• **REQUIRED ACTION**
According to the page excerpt about rules, in which parish was the message given on Sunday, June 17?

Below is the message given in the Wheatland Parish Sunday, June 17.  The scriptures are Leviticus 19 and Luke 11:37-52.

            When we had our Bible readings this morning, I asked you to trust me that there was a reason we were reading that stuff from Leviticus.  Well, here’s the reason.  If you were listening when we read that part, what you heard was a bunch of rules.  You heard rules about how to sacrifice to God properly.  You heard rules about how we’re supposed to gather the harvest.  You heard rules about when we can or cannot eat certain fruit.  You heard rules about how meat has to be prepared.  You heard rules about how to cut our hair.  Our reading from Leviticus was simply a bunch of rules.

            Most people don’t like rules.  We don’t like to be told what to do and what not to do.  Most of the time, if someone tries to do that, we push back from it.  We may not even realize what we’re doing or why, but we do.

            It starts from the time we’re kids.  What’s one of the first words a little kid learns?  “No!”  Do you want to do this?  “No!”  Why don’t you try a little of that?  “No!”  You need to do your chores.  “No!”

            We just don’t like being told what we can and cannot do.  It goes back to the story of Adam and Eve.  Here they were, in paradise.  They had everything they could ever want or need.  God only gave them one rule.  God said, see that tree over there?  You cannot eat the fruit from that one tree.  You can eat all the other fruit from all the other trees.  You can have as much fruit as you want.  You can eat so much fruit that you make yourself sick.  Just don’t eat the fruit from that one tree.  That’s the only rule.

• **AVAILABLE DATA**
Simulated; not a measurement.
{"material": "amorphous SiO₂/largely crystalline HfO₂ with an oxide layer of 75% Dy and 25% Sc", "family": "dipole layers between amorphous silica and largely crystalline hafnia", "design": {"dopant": "Sc", "codopant": "Dy", "share": 75}, "added_cations_1e14_per_cm2": {"Dy": 5.44, "Sc": 1.81}, "method": "Learned potentials made this structure. NEP89 quenched the two films, and PET-MAD relaxed them, and then, with every mass set to 25 u, melted the middle of the stack at 5000 K, held it at 3200 K for 4.5 ps, cooled it to 1400 K in 9 ps and then to 100 K, and relaxed it. r²SCAN in our DFT code at 500 eV (PAW, Γ point, dipole correction) then relaxed it for up to 12 steps, towards 0.12 eV/Å. Atoms tagged 0 stayed where the potentials put them, and those tagged 2 moved as one body. The undoped stacks' and crystalline oxides' values were calculated beforehand in our DFT code, with the same PAW files. A threshold shift is the vacuum step of a blank, which is the same stack with a layer of HfO₂, less this stack's. The learned potential is poor for open 4f shells, so it melted Y in place of Dy, and only the DFT relaxation tells the two apart. There Dy is trivalent, with its 4f electrons held in the core, so their levels are left out of the gap.", "check_against_measurements": "This method missed its check: for six elements, differences between mean shifts were 0.32 V off, where 0.25 was allowed and predicting no change gives 0.44. That supports a large change's direction, and not its size. The other quantities are unchecked. Measured with Dy alone, in other stacks: about −0.25 V from a 1 nm cap, of which an unknown share reached the interface (Van Elshocht et al., Journal of Vacuum Science and Technology B 27, 209, 2009). Measured with Sc alone, in other stacks: −0.05 V for a whole film of its oxide, with fixed charge taken out (Adachi et al., ECS Transactions 11(4), 157, 2007).", "limits": "There is no silicon channel, gate metal or fixed charge, and the layer was put at the interface by hand. The potentials have no explicit long-range electrostatics. PET-MAD's energies favour large dipoles more than r²SCAN's do, so it probably exaggerates differences between layers. The slab's free faces can set its gap. The melt's height is fixed by an assumed volume for each oxide, which the added thickness mostly repeats.", "note": "This is one small glass. Its step scatters from glass to glass by 0.6 to 1.2 V, depending on the layer, so only the mean of many is a prediction. A state's shares are as our DFT code divides it among the atoms, and another division would give other shares.", "caution": "Some of these results are doubtful; see the notes after them.", "zero_of_the_shifts": "The blank only adds HfO₂ to HfO₂, which should shift nothing, yet its vacuum step lies 0.26 ± 0.05 V from that of the stack with no layer, for an unknown cause. So the zero of these shifts is unsure by about that much, and those from the blank were mostly more negative than the measured ones.", "threshold_shift_of_all_cells_V": {"mean": -0.432, "standard_error": 0.078, "cells": 127, "mean_from_the_stack_with_no_layer": -0.169}, "r2SCAN": {"vacuum_step_hafnia_less_silica_eV": -1.938, "slab_gap_eV": 3.852, "highest_filled_state_shares": {"Si": 0.03, "O": 0.94, "Hf": 0.01, "Dy": 0.01, "Sc": 0.0}, "lowest_empty_state_shares": {"Si": 0.0, "O": 0.39, "Hf": 0.61, "Dy": 0.0, "Sc": 0.0}, "threshold_shift_V": 0.005, "largest_force_left_eV_per_angstrom": 0.095, "dopants": {"Dy": {"effective_coordination_number": 5.39, "oxygen_bond_angstrom": 2.253, "share_of_its_oxygens_on_Si": 0.45, "share_of_its_oxygens_on_Hf": 0.66}, "Sc": {"effective_coordination_number": 4.15, "oxygen_bond_angstrom": 2.03, "share_of_its_oxygens_on_Si": 0.29, "share_of_its_oxygens_on_Hf": 0.57}}, "Si_O_Si_bridges": 41, "oxygens_on_one_Si": 14, "O_O_bonds": 0}, "structure_from_the_learned_potentials": {"cell_angstrom": [10.5, 10.5, 29.0], "elements": "Si O O O O Si Si O O O Si O Si O O Si Si O Si Si O O O O O O O Si O O Si O O O O O O O Si O Si Si O O Si O Si O O O O Si O O O O Si O O O Si O O Si O O Si O O Si Si Si O Hf Hf O O O O O O O O Hf O Hf O O O O O Hf O Hf O Hf O O O O O Hf Hf O O Hf Hf O O O O O Hf Hf O O O O Hf Hf O O O O Hf Hf O O O O Hf Hf O O Hf Hf O Hf Hf O O O Hf O O Dy O O Dy Sc O O Dy Dy O O O O Sc O Dy O Dy O", "tags": "00000101101101110010101010110010110000110110010101101101111000011010010022122212111111222121212112212111221211122211112212211211122222211221221111111111111111111111", "positions_angstrom": [[2.89, 8.423, 5.95], [7.888, 6.806, 6.298], [8.286, 2.009, 7.276], [9.665, 8.575, 5.802], [4.387, 8.602, 5.374], [9.218, 1.52, 12.669], [6.776, 9.222, 8.831], [4.139, 3.354, 9.896], [4.969, 2.571, 16.114], [8.072, 8.752, 7.967], [7.515, 4.653, 15.355], [9.984, 7.318, 10.331], [1.938, 3.24, 7.016], [7.23, 10.42, 9.827], [1.605, 2.492, 13.578], [8.993, 5.997, 10.111], [1.843, 8.073, 8.491], [3.144, 2.26, 6.537], [1.881, 1.832, 15.036], [1.388, 6.0, 6.491], [6.195, 2.079, 10.686], [4.971, 0.527, 5.784], [0.305, 9.872, 10.634], [1.742, 9.541, 5.592], [9.397, 4.951, 11.303], [8.966, 5.626, 8.486], [7.423, 6.207, 10.4], [9.396, 4.657, 12.946], [0.643, 9.047, 7.949], [0.4, 2.81, 6.712], [0.416, 0.944, 10.235], [2.182, 4.626, 6.254], [5.294, 10.303, 11.748], [0.129, 5.408, 13.627], [7.006, 9.18, 5.539], [5.868, 2.868, 6.229], [1.496, 6.551, 8.023], [10.315, 5.756, 6.194], [0.593, 8.318, 10.982], [6.026, 8.213, 9.87], [8.16, 8.385, 6.373], [6.596, 0.594, 11.205], [7.7, 0.915, 12.364], [10.125, 0.452, 6.322], [8.85, 5.644, 6.862], [1.977, 1.508, 10.268], [0.329, 9.528, 6.412], [2.067, 8.147, 10.081], [4.987, 1.571, 8.288], [9.989, 1.726, 11.253], [1.166, 8.034, 12.428], [9.874, 1.693, 7.294], [10.192, 8.95, 17.761], [5.129, 6.921, 11.87], [2.157, 7.042, 5.514], [0.793, 1.257, 16.097], [6.536, 7.315, 11.162], [2.207, 3.858, 11.424], [2.311, 3.132, 15.949], [5.635, 9.435, 7.704], [4.702, 1.822, 6.695], [6.578, 3.609, 8.59], [3.113, 8.473, 7.566], [2.73, 3.522, 12.94], [5.52, 8.103, 15.844], [1.97, 3.516, 8.601], [2.56, 3.045, 10.046], [10.328, 1.296, 8.778], [8.047, 4.34, 6.398], [5.501, 2.672, 9.387], [7.188, 3.207, 7.12], [5.518, 9.542, 6.091], [3.381, 2.16, 21.798], [10.38, 0.69, 23.191], [1.583, 7.886, 17.81], [6.876, 2.16, 21.803], [5.125, 4.647, 23.568], [5.131, 7.088, 23.619], [5.192, 0.768, 19.85], [5.132, 9.897, 23.564], [1.65, 3.836, 19.77], [8.01, 5.873, 16.354], [1.388, 8.265, 15.8], [3.543, 10.08, 19.47], [3.373, 9.064, 17.614], [10.217, 4.829, 19.388], [10.377, 4.688, 21.611], [10.375, 7.411, 21.806], [10.386, 9.939, 21.607], [3.369, 6.25, 16.326], [1.633, 9.894, 23.562], [6.833, 9.966, 19.472], [3.378, 4.688, 21.612], [6.922, 4.564, 19.529], [10.378, 2.162, 21.805], [8.743, 7.293, 17.572], [8.502, 0.438, 16.259], [3.379, 7.409, 21.808], [8.626, 4.647, 23.567], [8.733, 3.547, 19.989], [6.883, 7.407, 21.8], [1.64, 2.576, 17.89], [6.93, 9.752, 16.195], [1.606, 9.096, 19.712], [1.633, 1.836, 23.614], [3.381, 0.69, 23.189], [3.541, 4.938, 19.541], [8.624, 7.092, 23.626], [3.146, 1.257, 18.378], [10.415, 3.716, 17.776], [8.603, 8.758, 20.035], [3.385, 9.934, 21.608], [6.879, 5.941, 23.195], [8.627, 3.277, 22.093], [5.073, 3.454, 20.013], [3.599, 3.832, 17.884], [5.393, 5.8, 19.103], [8.368, 5.934, 19.088], [6.878, 0.692, 23.194], [8.628, 8.527, 22.091], [5.64, 10.313, 14.777], [1.626, 4.644, 23.567], [8.632, 9.9, 23.559], [7.075, 8.468, 17.958], [3.96, 4.472, 15.754], [1.628, 8.525, 22.091], [5.044, 8.692, 19.856], [0.147, 6.459, 18.152], [3.089, 0.718, 14.878], [5.126, 1.84, 23.621], [5.128, 3.28, 22.093], [5.132, 8.525, 22.092], [1.622, 7.086, 23.62], [6.879, 9.937, 21.61], [10.374, 5.94, 23.196], [5.074, 2.146, 18.207], [2.811, 6.654, 18.928], [1.629, 3.278, 22.091], [3.376, 5.939, 23.198], [5.897, 5.045, 15.209], [8.626, 1.84, 23.62], [6.88, 4.685, 21.612], [10.121, 10.098, 19.479], [9.188, 3.066, 13.177], [3.498, 8.253, 13.784], [1.761, 6.751, 14.154], [7.988, 3.214, 15.714], [8.389, 0.683, 19.195], [6.791, 7.158, 14.225], [4.97, 1.607, 14.405], [6.829, 3.173, 18.147], [9.947, 0.469, 13.625], [3.882, 8.665, 11.74], [4.88, 7.418, 17.821], [8.02, 5.219, 13.818], [0.426, 1.25, 18.758], [8.375, 8.345, 15.57], [2.957, 4.845, 13.915], [3.825, 9.278, 15.355], [7.396, 7.97, 12.357], [10.174, 9.872, 15.406], [6.059, 0.36, 17.637], [8.761, 2.201, 17.497], [4.161, 2.79, 13.079]]}, "structure_after_r2SCAN": {"cell_angstrom": [10.5, 10.5, 29.0], "elements": "Si O O O O Si Si O O O Si O Si O O Si Si O Si Si O O O O O O O Si O O Si O O O O O O O Si O Si Si O O Si O Si O O O O Si O O O O Si O O O Si O O Si O O Si O O Si Si Si O Hf Hf O O O O O O O O Hf O Hf O O O O O Hf O Hf O Hf O O O O O Hf Hf O O Hf Hf O O O O O Hf Hf O O O O Hf Hf O O O O Hf Hf O O O O Hf Hf O O Hf Hf O Hf Hf O O O Hf O O Dy O O Dy Sc O O Dy Dy O O O O Sc O Dy O Dy O", "tags": "00000101101101110010101010110010110000110110010101101101111000011010010022122212111111222121212112212111221211122211112212211211122222211221221111111111111111111111", "positions_angstrom": [[2.89, 8.423, 5.95], [7.888, 6.806, 6.298], [8.286, 2.009, 7.276], [9.665, 8.575, 5.802], [4.387, 8.602, 5.374], [9.197, 1.615, 12.573], [6.776, 9.222, 8.831], [4.14, 3.362, 9.904], [4.758, 2.647, 15.869], [8.072, 8.752, 7.967], [7.286, 4.726, 15.142], [9.931, 7.405, 10.177], [1.938, 3.24, 7.016], [7.246, 10.432, 9.796], [1.43, 2.599, 13.338], [8.996, 6.048, 10.069], [1.843, 8.073, 8.491], [3.144, 2.26, 6.537], [1.682, 1.878, 14.772], [1.388, 6.0, 6.491], [6.218, 2.109, 10.672], [4.971, 0.527, 5.784], [0.287, 9.951, 10.627], [1.742, 9.541, 5.592], [9.416, 5.033, 11.267], [8.966, 5.626, 8.486], [7.42, 6.253, 10.352], [9.282, 4.724, 12.892], [0.643, 9.047, 7.949], [0.4, 2.81, 6.712], [0.415, 1.01, 10.234], [2.182, 4.626, 6.254], [5.295, 10.366, 11.685], [-0.038, 5.429, 13.687], [7.006, 9.18, 5.539], [5.868, 2.868, 6.229], [1.496, 6.551, 8.023], [10.315, 5.756, 6.194], [0.475, 8.384, 10.947], [5.995, 8.25, 9.899], [8.16, 8.385, 6.373], [6.623, 0.622, 11.162], [7.718, 0.917, 12.321], [10.125, 0.452, 6.322], [8.85, 5.644, 6.862], [1.984, 1.546, 10.298], [0.329, 9.528, 6.412], [2.015, 8.176, 10.104], [4.987, 1.571, 8.288], [9.95, 1.856, 11.163], [0.76, 8.042, 12.446], [9.874, 1.693, 7.294], [9.976, 9.046, 17.51], [5.328, 7.037, 12.032], [2.157, 7.042, 5.514], [0.643, 1.306, 15.892], [6.664, 7.404, 11.165], [2.106, 4.02, 11.266], [2.128, 3.184, 15.676], [5.635, 9.435, 7.704], [4.702, 1.822, 6.695], [6.578, 3.609, 8.59], [3.113, 8.473, 7.566], [2.566, 3.644, 12.779], [5.327, 8.19, 15.575], [1.97, 3.516, 8.601], [2.556, 3.075, 10.024], [10.328, 1.296, 8.778], [8.047, 4.34, 6.398], [5.497, 2.685, 9.38], [7.188, 3.207, 7.12], [5.518, 9.542, 6.091], [3.136, 2.261, 21.511], [10.136, 0.791, 22.904], [1.368, 7.988, 17.606], [6.632, 2.261, 21.516], [4.881, 4.748, 23.281], [4.887, 7.19, 23.332], [4.96, 0.858, 19.58], [4.888, 9.998, 23.278], [1.409, 3.927, 19.497], [7.753, 5.971, 16.122], [1.247, 8.392, 15.608], [3.313, 10.18, 19.198], [3.171, 9.164, 17.367], [9.989, 4.901, 19.091], [10.133, 4.789, 21.324], [10.13, 7.512, 21.519], [10.141, 10.04, 21.32], [3.194, 6.348, 16.088], [1.388, 9.995, 23.275], [6.593, 10.053, 19.196], [3.133, 4.79, 21.326], [6.689, 4.652, 19.246], [10.134, 2.264, 21.518], [8.524, 7.398, 17.341], [8.329, 0.513, 16.01], [3.134, 7.51, 21.522], [8.382, 4.748, 23.28], [8.5, 3.626, 19.701], [6.638, 7.508, 21.513], [1.402, 2.64, 17.582], [6.74, 9.851, 15.945], [1.376, 9.189, 19.461], [1.388, 1.937, 23.328], [3.137, 0.791, 22.903], [3.3, 5.022, 19.256], [8.38, 7.193, 23.339], [2.905, 1.355, 18.135], [10.186, 3.801, 17.48], [8.369, 8.83, 19.745], [3.14, 10.035, 21.321], [6.634, 6.042, 22.908], [8.382, 3.378, 21.806], [4.827, 3.542, 19.738], [3.364, 3.916, 17.611], [5.157, 5.863, 18.801], [8.14, 6.008, 18.819], [6.633, 0.793, 22.907], [8.384, 8.628, 21.804], [5.45, 10.396, 14.544], [1.382, 4.745, 23.28], [8.388, 10.001, 23.272], [6.841, 8.56, 17.698], [3.768, 4.553, 15.524], [1.383, 8.626, 21.804], [4.815, 8.783, 19.591], [-0.076, 6.553, 17.896], [2.909, 0.794, 14.604], [4.882, 1.942, 23.334], [4.883, 3.38, 21.806], [4.887, 8.626, 21.805], [1.378, 7.187, 23.334], [6.635, 10.038, 21.323], [10.129, 6.041, 22.91], [4.838, 2.236, 17.941], [2.597, 6.756, 18.684], [1.385, 3.379, 21.804], [3.131, 6.04, 22.911], [5.683, 5.128, 14.969], [8.382, 1.941, 23.333], [6.635, 4.786, 21.325], [9.877, 10.198, 19.208], [9.06, 3.136, 13.099], [3.281, 8.37, 13.486], [1.577, 6.833, 14.036], [7.736, 3.283, 15.502], [8.149, 0.769, 18.958], [6.673, 7.235, 14.046], [4.794, 1.684, 14.165], [6.592, 3.247, 17.892], [10.02, 0.604, 13.483], [3.992, 8.684, 11.535], [4.67, 7.515, 17.558], [7.842, 5.275, 13.625], [0.166, 1.345, 18.485], [8.205, 8.424, 15.376], [2.783, 4.966, 13.724], [3.617, 9.349, 15.094], [7.596, 8.1, 12.261], [10.006, 9.892, 15.19], [5.846, 0.454, 17.373], [8.527, 2.275, 17.269], [3.995, 2.917, 12.898]]}, "notes_on_the_results": {"known_limit": "Where our DFT code holds a lanthanide's 4f shell in the core, it uses pslibrary's PAW files with an added f projector. That projector was set by agreement with VASP, so a repeat in VASP isn't wholly independent. "}, "run_times": ["melt and quench of 2 cells with the learned potential PET-MAD, 64 runs (164 atoms): 2,870 to 5,125 s each on 4 vCPUs (AMD EPYC).", "r²SCAN relaxation in our DFT code, 128 runs (164 atoms): 122 to 1,159 s each on 16 vCPUs (AMD EPYC, Intel Xeon).", "HSE06 single point in our DFT code, 4 runs (164 atoms): 461 to 818 s each on 16 vCPUs (AMD EPYC, Intel Xeon)."]}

• **EXERCISE ANSWER**
The Wheatland Parish